On-loan Boro defender Tom Flanagan feels that some of his team-mates may not have fully appreciated the situation they were in – until now.

Following defeats to relegation rivals Colchester and Shrewesbury, Boro will travel to Sheffield United tomorrow four points adrift at the foot of the Sky Bet League One table, with four games left to play.

“I think maybe a couple of people didn’t realise how bad the situation was and I think it’s dawning on a few people,” said the 22-year-old.

“It’s hitting a few people where it hurts and I think it’s time everybody just rolled their sleeves up ands got on with it now. It doesn’t matter how we win we just have to win.”

Following the 2-0 defeat away at Wolves earlier in the season, played out in front of nearly 18,000, manager Graham Westley said his side started the game “slightly in awe of the crowd and the environment.”

Since then Boro triumphed in front of a similar size crowd, albeit after another slow start, away at Bradford, and with the team likely to be walking out in front of 20,000 tomorrow night, Flanagan feels that the atmosphere will act very much as a positive for the Boro players.

“League One is becoming a big place, there’s some big teams,” said the MK Dons loanee.

“I obviously haven’t played for MK against Stevenage but I would rather go to somewhere like Sheffield United than Stevenage away because it’s a small ground, it’s tight, there’s very good fans whereas when you’re at those big grounds you always seem to produce something because it’s like playing, or as close as some people are or have got, to the Premier League, because that’s the setup that it is and you’ve got to treat it like that.

“You’ve got to grab it by both hands and be remembered by those 20,000.”

The Blades will come into the game following the 5-3 F.A Cup semi-final defeat to Hull on Sunday afternoon, but Flanagan doesn’t feel that that will have any bearing on the outcome come tomorrow night.

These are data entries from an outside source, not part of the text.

Q: What does SevenNet-0 (machine-learned potential) give for Pb2RuTiO6 [I4/m]?
A: The formation enthalpy is -1.65 eV atom⁻¹.

Q: What does DFT (r2SCAN) give for Sr2TiRuO6 [I4/m]?
A: The formation enthalpy is -2.77 eV atom⁻¹.

Q: What does PET-OMat-S (machine-learned potential) give for BaCa2Sb2 [P-3m1]?
A: The formation enthalpy is -1.05 eV atom⁻¹.

Task: estimate the PET-OMAD-S (machine-learned potential) result for AuPS$_{4}$ [I$\bar{4}$, tetragonal] (remark: doubtful: it relaxed to a cell whose proportions differ from the given one's by over 8%).
Answer: formation enthalpy -0.07 eV atom⁻¹

Q: What does WC give for Pb2SnTiO6 [P4/mmm] (remark: doubtful: it includes the strain energy of another functional's geometry)?
A: The formation enthalpy is -1.86 eV atom⁻¹.

Task: estimate the DFT-PBE result for Ti$_{2}$NbCAs$_{2}$ [P3m1, trigonal] (remark: doubtful: it includes the strain energy of another functional's geometry).
Answer: formation enthalpy -0.68 eV atom⁻¹

Q: What does DFT-PBE give for Co$_{7}$Ir$_{3}$ [P3m1, trigonal]?
A: The formation enthalpy is 0.05 eV atom⁻¹.

Q: What does LAK give for ScSbO$_{3}$ [R3m, rhombohedral] (remark: doubtful: it includes the strain energy of another functional's geometry)?
A: The formation enthalpy is -2.68 eV atom⁻¹.

Task: estimate the revPBE result for ordered AgCl$_{0.5}$Br$_{0.5}$ [P4/nmm, tetragonal].
Answer: formation enthalpy -0.36 eV atom⁻¹

Q: What does DFT-PBE give for ordered AgTa$_{0.5}$Nb$_{0.5}$O$_{3}$ [R$\bar{3}$, rhombohedral] (remark: doubtful: it includes the strain energy of another functional's geometry)?
A: The formation enthalpy is -1.94 eV atom⁻¹.

Q: What does PBE+D3 give for BiSbSe$_{2}$Cl$_{2}$ [P2$_{1}$/m, monoclinic]?
A: The formation enthalpy is -0.63 eV atom⁻¹.

Q: What does PET-OMat-S (machine-learned potential) give for InSb [P6$_{3}$/mmc, hexagonal]?
A: The formation enthalpy is 0.05 eV atom⁻¹.
Experiment gives InSb (zincblende, F-43m) a formation enthalpy of -30.5 kJ/mol, or -0.158 eV/atom (300 K).

Task: estimate the DFT (r2SCAN) result for LiFeSb [P4/nmm].
Answer: formation enthalpy -0.27 eV atom⁻¹

Task: estimate the TPSS result for TiMoN [P3m1, trigonal].
Answer: formation enthalpy -0.86 eV atom⁻¹

Task: estimate the PET-OMat-S (machine-learned potential) result for Ta$_{5}$N$_{6}$ [P6$_{3}$/mcm, hexagonal].
Answer: formation enthalpy -1.19 eV atom⁻¹

Q: What does PET-MAD-S 1.6+D3(BJ) (machine-learned potential) give for CdHgS2 [P3m1] (P3m1 order with 17% unlike pairs)?
A: The formation enthalpy is -0.56 eV atom⁻¹.

Task: estimate the PET-OMAD-S (machine-learned potential) result for W$_{4}$PI [P4mm, tetragonal] (remark: doubtful: it includes the strain energy of another functional's geometry).
Answer: formation enthalpy 0.21 eV atom⁻¹

Q: What does r²SCAN+rVV10 give for AgPbSn [Fmmm, orthorhombic] (remark: doubtful: it includes the strain energy of another functional's geometry)?
A: The formation enthalpy is 0.06 eV atom⁻¹.

Q: What does DFT-PBE give for InBi [R$\bar{3}$m, rhombohedral]?
A: The formation enthalpy is 0.07 eV atom⁻¹.

Q: What does SevenNet-0 (machine-learned potential) give for ordered Ge$_{0.5}$Sn$_{0.5}$O$_{2}$ [I4$_{1}$md, tetragonal]?
A: The formation enthalpy is -1.63 eV atom⁻¹.

Task: estimate the DFT-PBE result for Nb2Se5 [C2/m] (remark: doubtful: it includes the strain energy of another functional's geometry).
Answer: formation enthalpy -0.41 eV atom⁻¹

Q: What does MS2 give for Sr2NbAuO6 [Fm-3m] (remark: doubtful: it includes the strain energy of another functional's geometry)?
A: The formation enthalpy is -2.08 eV atom⁻¹.

Task: estimate the PET-OMat-S (machine-learned potential) result for Hf$_{6}$BSn$_{2}$ [P$\bar{6}$2m, hexagonal].
Answer: formation enthalpy -0.37 eV atom⁻¹

Task: estimate the optB86b-vdW result for MoFe2Al [I4/mmm].
Answer: formation enthalpy -0.24 eV atom⁻¹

Calculated properties

Compound; Space group; Theory; Calculated band gap [eV]
cubic BiRhTe; P2₁3; DFT-HSE06; 0.38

“I think what happens earlier on in the week doesn’t really matter,” he said.

“We’re not going to be going into the game thinking of the Colchester game; what they’ve done is what they’ve done.

“It would be a different situation maybe if they’d won the F.A Cup but its just another game, it was at a big ground (Wembley) but they’ve got players who have played their before so it’s not anything that’s in our mind and I don’t think it will be in their minds.”